I agree that the ?is.vector page should be improved, but your suggestion 
is ambiguous:  does the "no attributes" part apply only to expressions? 
  I've just spent a few minutes, and come up with the following rewrite. 
  I'd shorten the Description entry to

   \code{is.vector} returns \code{TRUE} if \code{x} is a vector of the
specified mode having no attributes other than names.  It returns 
\code{FALSE} otherwise.

and lengthen the Details to

   If \code{mode = "any"}, \code{is.vector} returns \code{TRUE} for
   modes logical, integer, real, complex, character, raw, list or
   expression. It returns \code{FALSE} if \code{x} has any attributes
   except names.  (This is incompatible with S.)  On the other hand,
   \code{as.vector} removes \emph{all} attributes including names for
   results of atomic mode.

It's not perfect, because it is ambiguous what "This" refers to, but I 
don't actually know how much of the preceding description is 
incompatible with S, or even whether that claim makes sense:  Are all 
versions of S consistent in this?  I think it's probably inappropriate 
to be trying to document S here...  Nevertheless, I've committed this 
change.

It's not easy to write good documentation.

Duncan Murdoch
#
On Wed, Sep 2, 2009 at 5:30 PM, Duncan Murdoch<murdoch at stats.uwo.ca> wrote:
...
Of course not.  I forgot.  This is r-devel: the user is always wrong,
the developer is always right.

           -s
#
On 03/09/2009 5:36 PM, Stavros Macrakis wrote:
Yes, you want r-whinge.  That's down the hall.

Duncan Murdoch
#
hw> On Wed, Sep 2, 2009 at 1:54 PM, Stavros
hw> Macrakis<macrakis at alum.mit.edu> wrote:
>> On Wed, Sep 2, 2009 at 2:39 PM, Stavros
>> Macrakis<macrakis at alum.mit.edu> wrote:
>> 
    >>> ???? Most types of language objects are regarded as
    >>> recursive: those ???? which are not are the atomic
    >>> vector types, 'NULL' and symbols (as ???? given by
    >>> 'as.name').
    >>> 
    >>> But is.recursive(as.name('foo')) ==
    >>> is.recursive(quote(foo)) == FALSE.
    >> 
    >> Sorry, this *is* consistent with the behavior. ?But if we
    >> read "the atomic vector types, 'NULL' and symbols" as a
    >> list of mutually exclusive categories, then
    >> is.atomic(NULL)==FALSE is inconsistent.

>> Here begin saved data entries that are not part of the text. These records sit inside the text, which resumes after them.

Calculated properties

formula  space group  system  measured  functional  remark  result
Si4CGe3  Amm2  -  -  HSE06  -  formation energy per atom 0.27 eV atom⁻¹
Y3ScP4  Pm-3m  -  -  PBEsol  -  formation energy per atom -1.62 eV atom⁻¹
CdZn3SeTe3  Pmm2  -  -  B1WC  -  calculated bandgap 1.79 eV
IrGa  P63/mmc  -  -  WC  -  lowest optical-branch frequency at the BZ center (negative for an imaginary mode) 109.2 1/cm
CaHfAu2  P4/mmm  -  -  r²SCAN  -  formation energy per atom -0.63 eV atom⁻¹
SrBaNI  P-6m2  -  -  PBEsol  -  orientationally averaged refractive index in the long-wavelength limit 2.455
NbAl  Fd-3m  -  -  vdW-DF2  -  near-Fermi-level density of states (DOS, window half-width ≈ 0.2 eV) 0.769 states/eV per atom; mean magnitude of the group velocity on the Fermi surface 3.875 10⁵ m/s
Ti4C2SiSn  P-6m2  -  -  PBEsol  -  formation energy per atom -0.85 eV atom⁻¹
Na2VI3F  Immm  -  -  HSE06  -  atomic volume 28.9 Å3/atom
KInC2O6  R-3  +0.8% biaxial strain in the (0001) plane  -  HSE06  -  atomic volume 13.4 Å3/atom
NaCdIrH6  F-43m  -  -  LDA  -  lowest optical-branch frequency at the BZ center (negative for an imaginary mode) 74.50 1/cm
ZrPd2  Fmmm  -  -  HISS  -  atomic volume 17.1 Å3/atom
AuNbF6  Fm-3m  -  -  PBEsol  without LO-TO splitting  ω_max(Γ) 659 1/cm
CaIrN  P4_2/mmc  -  -  SCAN+rVV10  -  near-Fermi-level density of states (DOS, window half-width ≈ 0.2 eV) 0.381 states/eV per atom
CaFe2Si2  I4/mmm  uniaxial strain ∥ [100]: +2%, transverse dimensions constant  -  SCAN+rVV10  -  magnetization M 0.79 μ_B/atom
BaSbO3  R-3  (11-20) in-plane biaxial strain of -2.25%, no out-of-plane cell relaxation  unstrained BaSbO3 (breathing-distorted cubic perovskite, Fm-3m): smallest direct gap = 2.54 eV (powder, 300 K, diffuse reflectance spectroscopy)  evGW@r2SCAN  -  calculated bandgap 1.89 eV
Ti3Cu2  I4/mmm  -  -  PET-OMat-S (machine-learned potential)  without LO-TO splitting  ω_max(Γ) 294 1/cm
Li3AgCl4  I-42m  -  -  HSE06  -  formation energy per atom -1.63 eV atom⁻¹
In2Al2N3P  Cm  -  -  PET-OMat-S+D3(BJ) (machine-learned potential)  -  lowest optical-branch frequency at the BZ center (negative for an imaginary mode) 83.67 1/cm
Sr2AlO3H  I4mm  +3% biaxial strain parallel to (110)  -  r2SCAN+rVV10  -  atomic volume 13.5 Å3/atom
La3Y3InGa2Ge3  C2  -  -  HISS  -  calculated bandgap 0.00 eV
TiRuFeAl  I-4m2  -  -  PBEsol  -  near-Fermi-level density of states (DOS, window half-width ≈ 0.4 eV) 0.939 states/eV per atom; spin polarization around the Fermi energy -42.92 %; maximum site-projected spin moment 0.802 μ_B
Bi12SnO20  I23  -3.6% uniaxial strain along [111], other dimensions held  -  PBEsol  -  calculated minimum direct energy gap 2.595 eV
Mo4W5  P-3m1  -  -  CHGNet 0.3.0 (machine-learned potential)  -  lowest optical-branch frequency at the BZ center (negative for an imaginary mode) 61.02 1/cm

    hw> And the sentence could be more clearly written as:

    hw> Most types of language objects are regarded as
    hw> recursive, except for atomic vector types, 'NULL' and
    hw> symbols (as given by 'as.name').

yes, that's a shorter and more elegant.
But before amending that,  why 
"language objects" instead of just "R objects" or "objects" ?
  
In the context of S and R when I'd hear  "language objects",
I'd think of the results of
    expression() , formula(), substitute(), quote()
i.e., objects for which  is.language() was true.

So, I'm proposing

  Most types of objects are regarded as recursive, except for
  atomic vector types, \code{NULL} and symbols (as given by
  \code{\link{as.name}}).

--
Martin Maechler